This clause of the Count's will, and the oath Henry had taken, were well known at the time of his accession to the crown of England; but with the condition of the will—which he was now called upon to perform-he was not in any degree inclined to comply. In short, though fixed upon the English throne, and in full possession of Normandy, Henry resolved to defeat the will of his father, and to violate the vow which he had taken to maintain it. Whether or not, if he had refused to take the oath at the time, the feudal law,as affected by the customs of Anjou, Touraine, and Maine,-would have put him in possession of those provinces by right of primogeniture, can hardly be told; but, at all events, on the condition of that oath, he had received very great benefits. He had obtained investiture of the three provinces in a tranquil and easy manner, whereas, in other circumstances, he would have had to fight every foot of the ground, and, very likely, would have lost possession of the country altogether; and he also derived considerable advantages in point of reputation and character, by taking that oath, which he would have lost altogether, had his father's body been suffered to remain unburied in consequence of his refusing to bind himself to perform the will. Having gained all the superiority which was to be obtained by taking the oath, however, and benefited to the utmost by the favourable terms of the will, he now refused to perform the less agreeable clause, and applied to the Pope to be set free from the engagement into which he had entered.
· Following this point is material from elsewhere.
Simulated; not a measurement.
{"formula": "CaV2O4", "space_group": "R3m", "property": "magnetic ordering temperature, exchange couplings and magnons", "method": {"name": "r²SCAN+U (U = 1 eV on V) fit to collinear orders' energies, with a classical Monte Carlo", "program": "The DFT code and UppASD 6.0.2", "known_error": "On oxides and fluorides with a U it was mostly too low, and came within a quarter of the measured ordering temperature for 7 of 9 in our first test but only 1 of 11 in a second, where it gave 0.1 to 2 times the measured one, and it was far too high for a ferromagnetic iodide."}, "notes": ["These values belong to the calculated collinear order, which may well not be the real one, and another order would have others.", "The couplings are from the energies of collinear orders, with the relaxed crystal held. 23 runs were made, in cells of up to 28 atoms. The k-meshes have 24 to 64 points. The order's distortion, which is averaged out of the structure, is left out of these runs too. It lowers the calculated order, so the model can understate that order's stability and its ordering temperature.", "The model leaves out anisotropy, which can hold a collinear order against a small gain.", "The Curie–Weiss temperature is much rougher than an ordering temperature, and can have the wrong sign where couplings compete.", "A coupling's neighbours are the number of such pairs that an atom of its first site has, on average.", "With the same couplings, quantum spins S would have mean-field and Curie–Weiss temperatures (S + 1)/S times as large as these classical ones.", "With a U the couplings and magnons may still be too strong. Classical spins order too low, which can hide that in the temperature.", "An element's sites are numbered as they come in the structure.", "The remaining notes are on the crystal's structure and ground state.", "In our tests on oxides, the gap in r²SCAN with a U missed measured ones by 0.5 eV on average, and was about as often too wide as too narrow.", "r²SCAN+U can choose the wrong magnetic order, or give one to a crystal that really has none."], "caution": "Some of these results are doubtful; see the notes after them.", "structure": {"cell": {"a": 6.105, "c": 15.719}, "sites": [["Ca", "3a", 0, 0, 0], ["Ca", "3a", 0, 0, 0.3758], ["V", "3a", 0, 0, 0.6201], ["V", "9b", 0.1695, 0.8305, 0.8327], ["O", "3a", 0, 0, 0.2357], ["O", "3a", 0, 0, 0.7458], ["O", "9b", 0.1481, 0.8519, 0.1016], ["O", "9b", 0.1701, 0.8299, 0.5715]], "relaxed_in": "r²SCAN+U (U = 1 eV on V)", "starting_structure": "a calculated one from the Materials Project"}, "values": {"neel_temperature_K": null, "mean_field_temperature_K": null, "curie_weiss_temperature_K": -77, "model_keeps_the_order": false, "magnon_bandwidth_meV": null, "mean_spins_with_what_they_induce_μB": {"V1": 2.0, "V2": 2.0}, "chief_couplings": [{"pair": "V2–V2", "distance_Å": 3.0, "neighbours": 2, "spins": "parallel", "J_meV": 3.7}, {"pair": "V2–V2", "distance_Å": 3.1, "neighbours": 2, "spins": "67% opposed", "J_meV": -28.5}, {"pair": "V2–V2", "distance_Å": 6.1, "neighbours": 4, "spins": "67% opposed", "J_meV": 0.13}, {"pair": "V1–V2", "distance_Å": 3.59, "neighbours": 6, "spins": "33% opposed", "J_meV": 5.3}, {"pair": "V1–V2", "distance_Å": 3.79, "neighbours": 3, "spins": "33% opposed", "J_meV": 0.9}, {"pair": "V1–V2", "distance_Å": 5.59, "neighbours": 3, "spins": "33% opposed", "J_meV": 0.46}, {"pair": "V1–V2", "distance_Å": 5.65, "neighbours": 3, "spins": "opposed", "J_meV": -0.31}, {"pair": "V1–V1", "distance_Å": 6.1, "neighbours": 6, "spins": "67% opposed", "J_meV": -0.23}]}, "measured": ["Measured on CaV2O4 (Pnma): Curie-Weiss temperature -418 K (from the magnetic susceptibility, on a single crystal)."], "ground_state": {"method": "r²SCAN+U", "program": "dft", "energy_above_hull_meV_per_atom": 136, "magnetic_order": "antiferromagnetic"}, "notes_on_the_results": {"notes": ["They are fitted to E = −Σ J e·e over pairs of unit vectors, so a positive J favours parallel spins. There are 16 couplings, out to 7.0 Å, which take in those of longer bonds. Of the couplings, 8 are too small to tell from none, and taken as none. The fit misses the energies by 0.13 meV per spin, where those energies span 40 meV per spin.", "All of one atom's couplings add up to: V1 +13.3, V2 +30.4 meV. In such a sum each counts as positive where it favours this order. In the model, parallel spins lie 23 meV per spin above this order, with the structure held.", "Cooled in UppASD, the model ends in a spiral or canted state, 3.8 meV per spin below this order. That gain is 22.4% of the cooled state's energy. In that state the V2–V2 pairs at 3.10 Å that are parallel in this order have a mean cosine of −0.50, and the V2–V2 pairs at 3.10 Å that are opposed in this order have a mean cosine of −0.50.", "In a classical Monte Carlo (UppASD) the cooled state orders at 20 K, against 142 K in mean field. Since that state isn't the collinear order that was calculated, neither of its temperatures is given as a value. In one direction its order has next to no stiffness, since its layers or chains are hardly coupled or since couplings cancel, and a lone layer or chain of such spins never quite orders. So the Monte Carlo's figure is only an estimate: the temperature at which the order spreads across the finite sample that was simulated, or across one of its layers. Whether and where the real crystal orders would depend on its anisotropy and on quantum fluctuations, which are left out.", "The remaining notes are on the crystal's structure and ground state.", "The crystal lies 136 meV per atom above another structure of this formula, one from the Materials Project in space group P2_1/c.", "In its magnetic order, a distortion strains the crystal by up to 0.5% and shifts atoms by up to 0.03 Å, which is averaged out in the structure that is given."]}, "run_times": {"this_property": ["r²SCAN+U single point, 11 runs (spin-polarised): from 48 s to 1.8 min (both of those: 28 atoms, 24 k-points) on 4 vCPUs (Intel Xeon), summing to 13 min.", "r²SCAN+U single point, 12 runs (28 atoms, spin-polarised): from 14 s to 52 s (both of those: 30 k-points) on 16 vCPUs, summing to 5.9 min.", "UppASD, classical Heisenberg Monte Carlo temperature scan with the model's ground state (8 spins and 60 couplings per cell, supercells of some thousands of spins): 52 s on 16 vCPUs (Intel Xeon).", "Together these used 2.7 vCPU-hours."]}}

The Pope thought it reasonable to grant the request of so powerful a prince. The King of France had received Henry's homage for the whole of the provinces now in question, and did not think fit to oppose him; and Geoffrey Plantagenet was left to break out into ill-considered revolt, which was


soon crushed by the superior skill and power of his brother. Henry contented himself with demolishing the fortresses possessed by Geoffrey, giving him an annual sum of money instead, and leaving him in possession of his other estates—an act of clemency the more extraordinary, as Geoffrey had committed the rarely pardoned offence of being in the right.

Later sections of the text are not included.